Zhuli, Kai and Sparrow each make different choices about how to survive the violent assault on their identities, not one of them happy, all of them worthy of a dirge.
Ms. Thien captures painfully well the depersonalization and numbness of living through the Cultural Revolution, particularly the “day-to-day insincerity” of casual conversation, larded with perfunctory praise for the party and Chairman Mao. (It sounds as if it’s coming from a Communist Twitter bot.) Her depictions of the Red Guard’s brutality are graphic and difficult to read: Zhuli’s parents, property owners, are trussed like chickens, beaten and sent to re-education camps.
The novel culminates, perhaps inevitably, with the protests in Tiananmen Square. It’s a virtuoso stretch of writing, rendered with a blue-flame intensity, blazing and tactile and full of life. Noodle sellers, exhilarated, are giving away food. (Ms. Thien pulled this from the historical record; her novel has endnotes.) A burning mattress “flew in slow motion onto an army truck.” Sparrow crumples under the weight of a heavyset worker who has been pierced by a bullet.
Even before the tanks roll in, the reader is left to wonder if history is simply destined to repeat itself. One father of a student complains to Sparrow: “These kids think it’s all up to them. They have no understanding of fate.”
It’s a possibility Ms. Thien examines throughout the novel: “How time is bent and elastic and repeated. ” But the Book of Records, with its constant emendations, suggests another possibility. “I have this idea that ... maybe, a long time ago, the Book of Records was set in a future that hadn’t yet arrived,” Zhuli says.

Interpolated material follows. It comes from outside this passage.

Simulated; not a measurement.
{"formula": "K3CdB5O10", "space_group": "P2_1/c", "property": "relaxed structure and ground state", "method": {"name": "BLYP", "program": "dft", "in_general": "The crystal is relaxed with density functional theory in a plane-wave PAW code, using BLYP, a GGA functional, with spin. DFT starts from a learned potential's guess (PET-MAD or PET-OMat) where that lies near the starting structure, and from the starting structure too where the guess goes far. A few collinear magnetic orders are tried wherever a moment survives, and the relaxation keeps the starting symmetry unless such an order lowers it. All this is at 0 K, for perfectly ordered crystals, without zero-point energy, spin–orbit coupling, a Hubbard U or long-range dispersion forces."}, "values": {"volume_Å3_per_atom": 15.49, "density_g_per_cm3": 2.5, "formation_energy_eV_per_atom": -2.363, "band_gap_eV": 3.52, "least_direct_gap_eV": 3.6, "magnetic_order": "none"}, "structure": {"cell": {"a": 8, "b": 19.78, "c": 8.668, "beta": 120.86}, "sites": [["K", "4e", 0.1841, 0.0749, 0.1234], ["K", "4e", 0.1799, 0.0781, 0.6468], ["K", "4e", 0.2494, 0.751, 0.0933], ["Cd", "4e", 0.3123, 0.6041, 0.3699], ["B", "4e", 0.1024, 0.1995, 0.3353], ["B", "4e", 0.3515, 0.2101, -0.0358], ["B", "4e", 0.3149, 0.5815, 1.0157], ["B", "4e", 0.317, 0.5829, 0.7308], ["B", "4e", 0.4617, 0.1656, 0.5187], ["O", "4e", 0.1548, 0.2312, 0.8633], ["O", "4e", 0.0868, 0.6843, 0.2668], ["O", "4e", 0.2489, 0.1508, 0.4153], ["O", "4e", 0.2406, 0.5548, 0.1119], ["O", "4e", 0.2506, 0.5553, 0.8415], ["O", "4e", 0.2428, 0.5568, 0.5637], ["O", "4e", 0.3868, 0.143, -0.0156], ["O", "4e", 0.4953, 0.24, 0.5352], ["O", "4e", 0.446, 0.6351, 0.0772], ["O", "4e", 0.4514, 0.6354, 0.798]], "relaxed_in": "BLYP", "starting_structure": "a measured one from the Crystallography Open Database", "before_relaxation": {"space_group": "P2_1/c", "cell": {"a": 7.671, "b": 19.177, "c": 8.287, "beta": 120.98}, "sites": [["K", "4e", 0.1346, 0.0781, 0.1411], ["K", "4e", 0.1557, 0.0655, 0.7015], ["K", "4e", 0.2741, 0.7474, 0.0544], ["Cd", "4e", 0.3726, 0.5973, 0.3479], ["B", "4e", 0.0626, 0.1896, 0.3656], ["B", "4e", 0.309, 0.2165, 0.0004], ["B", "4e", 0.3367, 0.5742, 0.9767], ["B", "4e", 0.3502, 0.5694, 0.6865], ["B", "4e", 0.4313, 0.1584, 0.5632], ["O", "4e", 0.108, 0.2398, 0.8995], ["O", "4e", 0.1278, 0.6717, 0.2573], ["O", "4e", 0.213, 0.1415, 0.4584], ["O", "4e", 0.2631, 0.5475, 0.0768], ["O", "4e", 0.2666, 0.5473, 0.794], ["O", "4e", 0.2968, 0.5353, 0.5273], ["O", "4e", 0.3392, 0.1478, 0.0156], ["O", "4e", 0.4624, 0.2343, 0.5782], ["O", "4e", 0.4744, 0.6282, 0.0375], ["O", "4e", 0.4754, 0.6268, 0.7457]]}}, "measured": ["The calculation began from the structure of COD 1563216 (Yu et al., Journal of Solid State Chemistry, 2011, doi:10.1016/j.jssc.2011.05.007)."], "notes_on_the_results": {"notes": ["Relaxed K₃CdB₅O₁₀: space group P2_1/c, 76 atoms in the primitive cell, 15.49 Å³ per atom, 2.50 g/cm³", "Neighbours: K1 has 6 O at 2.74 to 3.07 Å [1 more O at 3.52 Å]. K2 has 7 O (5 at 2.72 to 2.97 and 2 at 3.53 to 3.62 Å) [1 more O at 3.74 Å]. K3 has 7 O (6 at 2.75 to 2.82 and 1 at 3.46 Å) [1 more O at 3.63 Å]. Cd has 4 O (1 at 2.21, 1 at 2.22 and 2 at 2.23 Å) [CdO₄, with angles of 98 to 123°]. B1, B2, B3 and B4 have 3 O at 1.34 to 1.42 Å. B5 has 4 O at 1.49 Å. O1 has 2 B at 1.42 Å (122° apart) and 1 K at 3.46 Å. O2, O4, O6 and O7 have 1 B at 1.34 to 1.36 Å, 1 Cd at 2.21 to 2.23 Å (B–O–Cd 119 to 147°) and 2 K at 2.72 to 2.97 Å. O3, O8, O9 and O10 have 2 B at 1.39 to 1.49 Å (125 to 126° apart) and 2 K at 2.74 to 3.00 Å. O5 has 2 B at 1.42 Å (121° apart) and 2 K at 3.07 and 3.53 Å. The shortest K–B distance is 3.28 Å, K–Cd 3.63 Å and K–K 3.95 Å.", "DFT ends in this structure from a learned potential's guess, which lay near the starting structure.", "Formation energy: −2.363 eV per atom, from bcc K (space group Im-3m), hcp Cd (space group P6_3/mmc), α-rhombohedral B (space group R-3m) and O₂ molecules.", "Magnetism: no moments survive from a start with parallel spins.", "Band gap (BLYP): 3.52 eV, indirect, from a point near k = (0.24, 0, −0.45) to Γ. The least direct gap is 3.60 eV, at Γ. Here k is in the reciprocal axes of the conventional cell."]}, "run_times": {"this_calculation": ["The learned potential PET-MAD, first guess at the structure, which DFT may not use (76 atoms): 24 s on 4 vCPUs (Intel Xeon).", "BLYP single point, 2 runs (76 atoms): 27 s (48 k-points) and 48 s (10 k-points, spin-polarised) on 16 vCPUs.", "BLYP relaxation (76 atoms, 10 k-points, 10 steps): 28 s on 16 vCPUs (AMD EPYC).", "BLYP single point with band energies, 3 runs (76 atoms, 10 k-points): from 14 s (bands at 10 k-points) to 50 s (bands at 15 k-points) on 16 vCPUs, summing to 1.7 min.", "Together these used 57 vCPU-minutes."]}}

The implication is that China is still an unfinished work — just like Sparrow’s Symphony No. 3, a thing of true beauty, which he was forced to hide in the roof of his house. There it got lost, as did the man he was supposed to become. Yet years later, he found himself able to compose again. But he couldn’t complete that particular piece. The notes he sought were buried in the past.